Task brief: Look for the line that has "neutron powder diffraction)" in the material below; please repeat it and every line after it, exactly, up to and including the line that has "remark: not checked against measurements; one", and nothing else.
▼
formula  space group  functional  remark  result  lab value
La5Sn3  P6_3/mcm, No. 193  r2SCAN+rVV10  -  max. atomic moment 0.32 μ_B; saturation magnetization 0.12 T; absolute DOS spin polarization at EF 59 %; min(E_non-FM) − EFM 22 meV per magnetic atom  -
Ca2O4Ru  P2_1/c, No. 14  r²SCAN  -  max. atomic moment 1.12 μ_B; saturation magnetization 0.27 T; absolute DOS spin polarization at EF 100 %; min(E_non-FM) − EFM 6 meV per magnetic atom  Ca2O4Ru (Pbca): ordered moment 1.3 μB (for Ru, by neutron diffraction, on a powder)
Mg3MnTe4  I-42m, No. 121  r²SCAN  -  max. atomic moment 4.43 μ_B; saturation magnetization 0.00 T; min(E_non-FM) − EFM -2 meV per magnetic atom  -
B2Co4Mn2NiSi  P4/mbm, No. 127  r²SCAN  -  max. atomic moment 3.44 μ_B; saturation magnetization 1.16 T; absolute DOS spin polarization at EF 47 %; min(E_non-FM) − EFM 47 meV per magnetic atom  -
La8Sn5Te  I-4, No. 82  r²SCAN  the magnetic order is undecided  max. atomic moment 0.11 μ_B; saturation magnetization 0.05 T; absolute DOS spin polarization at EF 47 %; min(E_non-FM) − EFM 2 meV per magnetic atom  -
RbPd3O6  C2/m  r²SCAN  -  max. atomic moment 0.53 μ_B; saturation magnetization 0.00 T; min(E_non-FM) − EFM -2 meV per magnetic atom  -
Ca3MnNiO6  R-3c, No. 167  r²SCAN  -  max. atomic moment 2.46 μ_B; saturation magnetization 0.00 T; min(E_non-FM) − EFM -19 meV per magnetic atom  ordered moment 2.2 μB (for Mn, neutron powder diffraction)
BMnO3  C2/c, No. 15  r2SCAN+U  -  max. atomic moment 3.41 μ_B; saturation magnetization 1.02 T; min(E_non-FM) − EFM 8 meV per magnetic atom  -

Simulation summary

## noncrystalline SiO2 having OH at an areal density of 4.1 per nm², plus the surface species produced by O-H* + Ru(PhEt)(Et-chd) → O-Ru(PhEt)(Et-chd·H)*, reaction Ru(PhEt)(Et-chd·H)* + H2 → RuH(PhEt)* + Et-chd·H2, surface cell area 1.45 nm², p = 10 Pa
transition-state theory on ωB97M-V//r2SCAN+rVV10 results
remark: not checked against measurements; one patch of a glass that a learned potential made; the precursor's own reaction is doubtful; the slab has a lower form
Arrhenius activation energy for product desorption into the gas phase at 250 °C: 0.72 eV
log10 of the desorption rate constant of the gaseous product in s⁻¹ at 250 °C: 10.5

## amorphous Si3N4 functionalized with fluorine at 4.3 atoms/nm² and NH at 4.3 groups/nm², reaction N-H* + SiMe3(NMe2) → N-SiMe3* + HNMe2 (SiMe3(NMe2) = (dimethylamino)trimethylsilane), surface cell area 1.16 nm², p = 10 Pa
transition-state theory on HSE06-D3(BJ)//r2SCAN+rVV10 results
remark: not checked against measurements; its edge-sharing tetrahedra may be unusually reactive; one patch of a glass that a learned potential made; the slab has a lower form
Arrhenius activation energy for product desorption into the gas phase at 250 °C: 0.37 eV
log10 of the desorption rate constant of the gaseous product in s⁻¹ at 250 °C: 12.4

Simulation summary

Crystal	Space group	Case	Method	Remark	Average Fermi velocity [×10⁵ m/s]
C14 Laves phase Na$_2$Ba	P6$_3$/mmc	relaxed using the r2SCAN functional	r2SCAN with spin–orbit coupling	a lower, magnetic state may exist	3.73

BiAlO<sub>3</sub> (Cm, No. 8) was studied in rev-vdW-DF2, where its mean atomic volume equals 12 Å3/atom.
▲
Exercise response:
Ca3MnNiO6  R-3c, No. 167  r²SCAN  -  max. atomic moment 2.46 μ_B; saturation magnetization 0.00 T; min(E_non-FM) − EFM -19 meV per magnetic atom  ordered moment 2.2 μB (for Mn, neutron powder diffraction)
BMnO3  C2/c, No. 15  r2SCAN+U  -  max. atomic moment 3.41 μ_B; saturation magnetization 1.02 T; min(E_non-FM) − EFM 8 meV per magnetic atom  -

Simulation summary

## noncrystalline SiO2 having OH at an areal density of 4.1 per nm², plus the surface species produced by O-H* + Ru(PhEt)(Et-chd) → O-Ru(PhEt)(Et-chd·H)*, reaction Ru(PhEt)(Et-chd·H)* + H2 → RuH(PhEt)* + Et-chd·H2, surface cell area 1.45 nm², p = 10 Pa
transition-state theory on ωB97M-V//r2SCAN+rVV10 results
remark: not checked against measurements; one patch of a glass that a learned potential made; the precursor's own reaction is doubtful; the slab has a lower form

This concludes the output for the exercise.